Joining Palmer were Liam Tromans, Tracie Dugas, and local guy Marc Timmons. All four were creating their art on Tuesday and Wednesday of last week.
Palmer currently lives and works in Browns Flat, New Brunswick. Also known as “Swamp Bear,” Palmer’s works are carved entirely with a chainsaw, making his pieces one of a kind in every way.
He’s internationally recognized and, in 2017, took a gold medal in Eibau, Germany with Team Stihl Canada. He’s a People’s Choice winner at a prestigious national sculpture competition, and he’s also a two-time winner at the Atlantic Canada Sculpting Championships.
Palmer challenged himself with a two-day project at Dundee that depicted a large octopus, fitting for the saltwater view visible from Dundee Resort’s lawn.
“Once you learn how to finesse a powerful and dangerous tool, you can do it pretty quick,” he said.
Palmer wasn’t the only world champion at Dundee, as Tromans was also a member of Team Stihl in Germany. He’s also a multiple goal medalist at various national and international competitions.
Tromans is a native Cape Bretoner but he now lives in British Columbia where chainsaw carving is very popular.
Though he came out from B.C. with no sculptures made, Tromans turned out a good amount of material made during his trip out east. When speaking to The Reporter last Wednesday, he had a large eagle-inspired bench made, two large eagle statues, and a Sasquatch. That was just the material he hadn’t sold.

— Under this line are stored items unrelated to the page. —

DFT results

Crystal, Space group, System, experiment, Functional, Remark, Result
O12P2Pb5Si, "P21/m, monoclinic", -, -, r²SCAN+rVV10, -, formation enthalpy -2.12 eV/atom
CsCl-type BrCs, "Pm-3m, cubic", -, formation enthalpy = -405.8 kJ/mol (298 K), r²SCAN+rVV10, -, formation enthalpy -2.06 eV/atom
tetragonal OPd, -, -, "density = 8.3 g/cm³, cohesive energy = 741 kJ/mol (heats of formation)", r²SCAN+rVV10, -, ρ_calc 8.22 g cm⁻³; energy relative to competing phases -124 meV atom⁻¹; cohesive energy 4.26 eV/atom
lithium actinium titanium oxide (LiAcTi2O6), "Pmm2, orthorhombic", -, -, r²SCAN+rVV10, -, cell volume per atom 12.1 A^3/atom
As3F10Na, "P63, hexagonal", -, -, r²SCAN, -, net magnetization 0.00 μB/atom
GeO3Ti, "R-3, rhombohedral", -, -, r²SCAN+rVV10, -, electron effective mass m* 2.02 mₑ
rubidium lead chloride (RbPbCl3), "Cmcm, orthorhombic", -, -, DD-r²SCANH with spin-orbit coupling, -, Eg^dir − Eg (DD-r2SCANH) 0.13 eV
MgGa2, P63/mmc, -, MgGa2 (phase not stated): formation enthalpy = -34.2 kJ/mol (referred to solid Mg and solid Ga), rev-vdW-DF2, -, formation enthalpy -0.13 eV/atom
intermetallic Zn7Al, "Fm-3m, cubic", -, -, r²SCAN, -, ρ_calc 6.87 g cm⁻³; cohesive energy 1.70 eV/atom; total DOS at the Fermi energy 0.294 per eV per atom
intermetallic LiMgPdZn, "F-43m, cubic", -, -, r²SCAN, -, electrical resistivity of a square nanowire 8 nm wide at room temperature (r2SCAN) 18.2 μΩ·cm
cesium silver chloride (CsAgCl3), "I4/mmm, tetragonal", -, -, r²SCAN, -, "minimum ħω_p over polarizations 1.69 eV; solar absorptance αs (flat surface) 60 %; plasmonic FOM (−Re ε/Im ε) at 633 nm 0.42; reflectivity at 633 nm 30 %; T_vis (daylight, 10 nm thick film) 87 %"
Br2Cd2Se, "R-3m, rhombohedral", -, -, r²SCAN+rVV10, -, computed band gap Eg 1.70 eV
intermetallic WAl4, "Cm, monoclinic", -, -, r²SCAN, -, lowest intraband plasma frequency over all polarization directions 1.32 eV; ωp (maximum over directions) 3.02 eV; vF (rms) 3.03 10⁵ m/s; product of bulk resistivity and electron mean free path 34.5 10⁻¹⁶ Ω m²; best-axis ρλ product 20.3 10⁻¹⁶ Ω m²; resistivity scaling figure of merit ρ0 × λ (worst axis) 73.9 10⁻¹⁶ Ω m²
actinium chloride (AcCl3), "P63/m, hexagonal", -, -, r²SCAN+rVV10, -, net magnetization 0.00 μB/atom
HgO5Te2, "P21, monoclinic", -, -, r²SCAN, -, net magnetization 0.00 μB/atom
Mg2PdO4, Imma, -, -, HSE, -, computed lowest direct bandgap 2.53 eV
hafnium iron telluride (Hf2FeTe), "P63/mmc, hexagonal", -, -, r²SCAN, the magnetic order is undecided, net magnetization 0.00 μB/atom
intermetallic Y2Mg2Ru, "I4/mmm, tetragonal", "wavelength: 633, thickness: 10", -, "r²SCAN, for the best-conducting or the mean polarisation", -, lowest plasmon energy for the most conductive or the average polarisation 11.89 eV
intermetallic SrAg2Sn2, "I4/mmm, tetragonal", element: Sr, -, "PET-MAD, harmonic (on a structure that the potential relaxed and DFT didn't)", -, lowest Γ-point optical phonon frequency from a machine-learned potential (negative if imaginary) 11 1/cm; highest Γ-point phonon frequency without LO-TO splitting (machine-learning potential) 174 1/cm; minimum phonon frequency over cell-doubling q-points with a machine-learned interatomic potential (negative values denote imaginary frequencies) 12 1/cm; MLIP maximum phonon frequency 183 1/cm
ThRh3B, Pm-3m, -, -, r²SCAN, -, TDDFT absorption depth at 30.4 nm 15.0 nm; TDDFT absorption depth at 58.4 nm 5.4 nm; R(30.4 nm) from TDDFT 2.22 %; R(58.4 nm) from TDDFT 16.4 %
lead titanium oxide (Pb2TiO4), "Imm2, orthorhombic", -, -, r²SCAN, -, cell volume per atom 15.5 A^3/atom
MgRh2In, Fm-3m, -, -, "phonons alone in r²SCAN, at 300 K", -, r2SCAN electron mean free path at room temperature 35.0 nm
KNi2Po2, "I4/mmm, tetragonal", -, -, r²SCAN, the magnetic order is undecided, net magnetization 0.00 μB/atom
SnP, P2/m, -, -, r²SCAN+rVV10, -, net magnetization 0.00 μB/atom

“Eagles are my speciality,” he said. “I’ve done hundreds of them over the years.”
He added that social media helps carvers stay in touch and, with that, the world wide web has also helped speed up the learning process.
“You can learn it much faster now,” he said. “All the carvers are on Facebook, and we’re pretty much all friends. The younger carvers are going to be way better than us.”
Dugas is a Clare, Nova Scotia resident who’s been carving for over 20 years.
She’s performed several live demonstrations at the Outdoor Sports and RV Show in Halifax, Saltscapes, Harvest Meets the Holidays in Truro, Tall Ships Festival in Digby and a Wood Carving Competition in St Andrew’s New Brunswick.
She noted that last week’s wet weather didn’t hamper the event.
“Once we got going, we were good,” she said. “It worked out really well despite the weather.
“Everyone is so nice. They’re a great group of guys. It’s really fun.”
Last but not least is Port Hawkesbury’s Marc “Saw Marcs” Timmons.
Timmons hasn’t yet amassed the experience of the other carvers but, as a 14-year-old getting ready to enter SAERC this September, he’s got lots of years ahead of him.
“We’re all making different stuff, and it’s good to be learning new things,” he said.